Focus on a joint research project: COALA

COALA (2010-2015)

Communication optimal algorithms for linear algebra 

Principal Investigators :

  • Dr. Laura Grigori, ALPINES project-team, Inria ParisRocquencourt
  • Prof. James Demmel, University of California Berkeley

Research objectives:

COALA focuses on the design and implementation of numerical algorithms for today’s large supercomputers formed by thousands of multicore processors, possibly with accelerators. COALA focuses on operations that are at the heart of many scientific applications such as solving linear systems of equations or least squares problems. The algorithms belong to a new class referred to as communication avoiding that provably minimize communication, where communication means the data transferred between levels of memory hierarchy or between processors in a parallel computer.
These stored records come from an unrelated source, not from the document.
DFT results

Task: estimate the PBE result for ordered Nb0.5Ta0.5VSi2 (#25) (remark: doubtful: it includes the strain energy of another functional's geometry).
Answer: energy of formation -0.29 eV/atom

Task: estimate the PET-MAD-S 1.6 (machine-learned potential) result for Ga4AlSb5 (I-4m2).
Answer: energy of formation -0.24 eV/atom

Task: estimate the PET-OMat-S (machine-learned potential) result for Al2 Cu1 Pt1 (#99).
Answer: energy of formation -0.37 eV/atom

Q: What does PBE give for Fe1 In2 Mn1 O6 (#187)?
A: The energy of formation is -1.50 eV/atom.

Task: estimate the LAK result for ordered SnS0.5Se0.5 (#166) (remark: doubtful: it includes the strain energy of another functional's geometry).
Answer: energy of formation -0.28 eV/atom

Task: estimate the LDA result for Al1 As1 P1 Sb1 (#156).
Answer: energy of formation -0.05 eV/atom

Task: estimate the LDA result for O6 Pb2 Sn1 Ti1 (#123) (remark: doubtful: it includes the strain energy of another functional's geometry).
Answer: energy of formation -2.13 eV/atom

Task: estimate the PBE+D3(BJ) result for ordered BiSbSe0.5Te2.5 (#8).
Answer: energy of formation -0.20 eV/atom

Q: What does PBEsol give for Cd3 S1 Se2 (#139)?
A: The energy of formation is -0.48 eV/atom.

Q: What does PBEsol give for Ni4 O8 Si1 Ti1 (#216)?
A: The energy of formation is -1.61 eV/atom.

Task: estimate the LAK result for Zr2AlC MAX phase (remark: doubtful: it includes the strain energy of another functional's geometry).
Answer: energy of formation -0.73 eV/atom

Q: What does PBEsol give for C1 N1 Nb1 Ti1 (#123)?
A: The energy of formation is -1.20 eV/atom.

Q: What does r2SCAN+rVV10 give for As1 Bi1 Te2 (#156)?
A: The energy of formation is -0.08 eV/atom.

Task: estimate the PBE+U result for Ba6 Ir1 Mn5 O18 (#156).
Answer: energy of formation -2.40 eV/atom

Measurements on TaMn2 (P63/mmc) find a formation enthalpy of -43 kJ/mol (give or take 0.026, by direct synthesis calorimetry).
Task: estimate the LAK result for C14 TaMn2 (remark: doubtful: it includes the strain energy of another functional's geometry).
Answer: energy of formation 0.32 eV/atom

In the lab, Ni3Sn (P63/mmc) shows a formation enthalpy of -97.3 kJ/mol (298 K).
Q: What does PBE give for Ni3Sn (Fm-3m)?
A: The energy of formation is -0.03 eV/atom.

Task: estimate the PBEsol result for S1 Se1 Zr1 (#74) (remark: doubtful: it includes the strain energy of another functional's geometry).
Answer: energy of formation -1.54 eV/atom

Q: What does PBE give for ordered Cd0.5Zn0.5S0.5Se0.5 (#160)?
A: The energy of formation is -0.68 eV/atom.

Q: What does r²SCAN give for Bi1 Ga6 Sb5 (#115)?
A: The energy of formation is -0.19 eV/atom.

Task: estimate the PBEsol result for C2 Ta1 Ti1 (#166).
Answer: energy of formation -0.85 eV/atom

Task: estimate the PET-OMat-S (machine-learned potential) result for Cu1 In1 Ni1 Pd1 (#216).
Answer: energy of formation -0.19 eV/atom

Q: What does rev-vdW-DF2 give for ordered Sn0.25Ge0.75Se0.5S0.5 (#6)?
A: The energy of formation is -0.37 eV/atom.

Task: estimate the LAK result for ordered In0.25Ga0.5Al0.25Sb (#8) (remark: doubtful: it includes the strain energy of another functional's geometry).
Answer: energy of formation -0.22 eV/atom

In experiments on FeSi (P213), the formation enthalpy is -78.5 kJ/mol, or -0.407 eV per atom (at 298 K, by metal solution calorimetry).
Task: estimate the PBE result for ε-FeSi (#198).
Answer: energy of formation -0.49 eV/atom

This research is motivated by studies showing that communication costs can already exceed arithmetic costs by orders of magnitude, and that the gap is growing exponentially over time.

Scientific achievements:

COALA has developed communication avoiding algorithms for several operations in linear algebra, such as LU factorization, QR factorization, rank revealing QR factorization, sparse matrix multiplication, iterative solvers, and ILU preconditioner. An important aspect that is considered is the validation of the algorithms in real applications through the team’s collaboration. Several invited plenary talks have been given on this topic at major conferences such as Supercomputing, SIAM Conference on Parallel Processing.

Publications and Awards:

  • 5 Journal articles & 4 Conference papers.
  • The algorithms are progressively implemented in widely used libraries such as LAPACK, ScaLAPACK, and some of them are available in vendor libraries such as Cray’s libsci or Intel’s MKL libraries.

Selected publication:

J. Demmel, L. Grigori, M. Hoemmen, and J. Langou, Communication-optimal parallel and sequential QR and LU factorizations, SIAM Journal on Scientific Computing, Vol. 34, No 1, 2012.

Follow up:

The collaboration have continued with Dr. L. Grigori’s sabbatical at UC Berkeley. The focus of the collaboration extends now to linear algebra operations that are used in Data Analytics and their implementation by using Spark.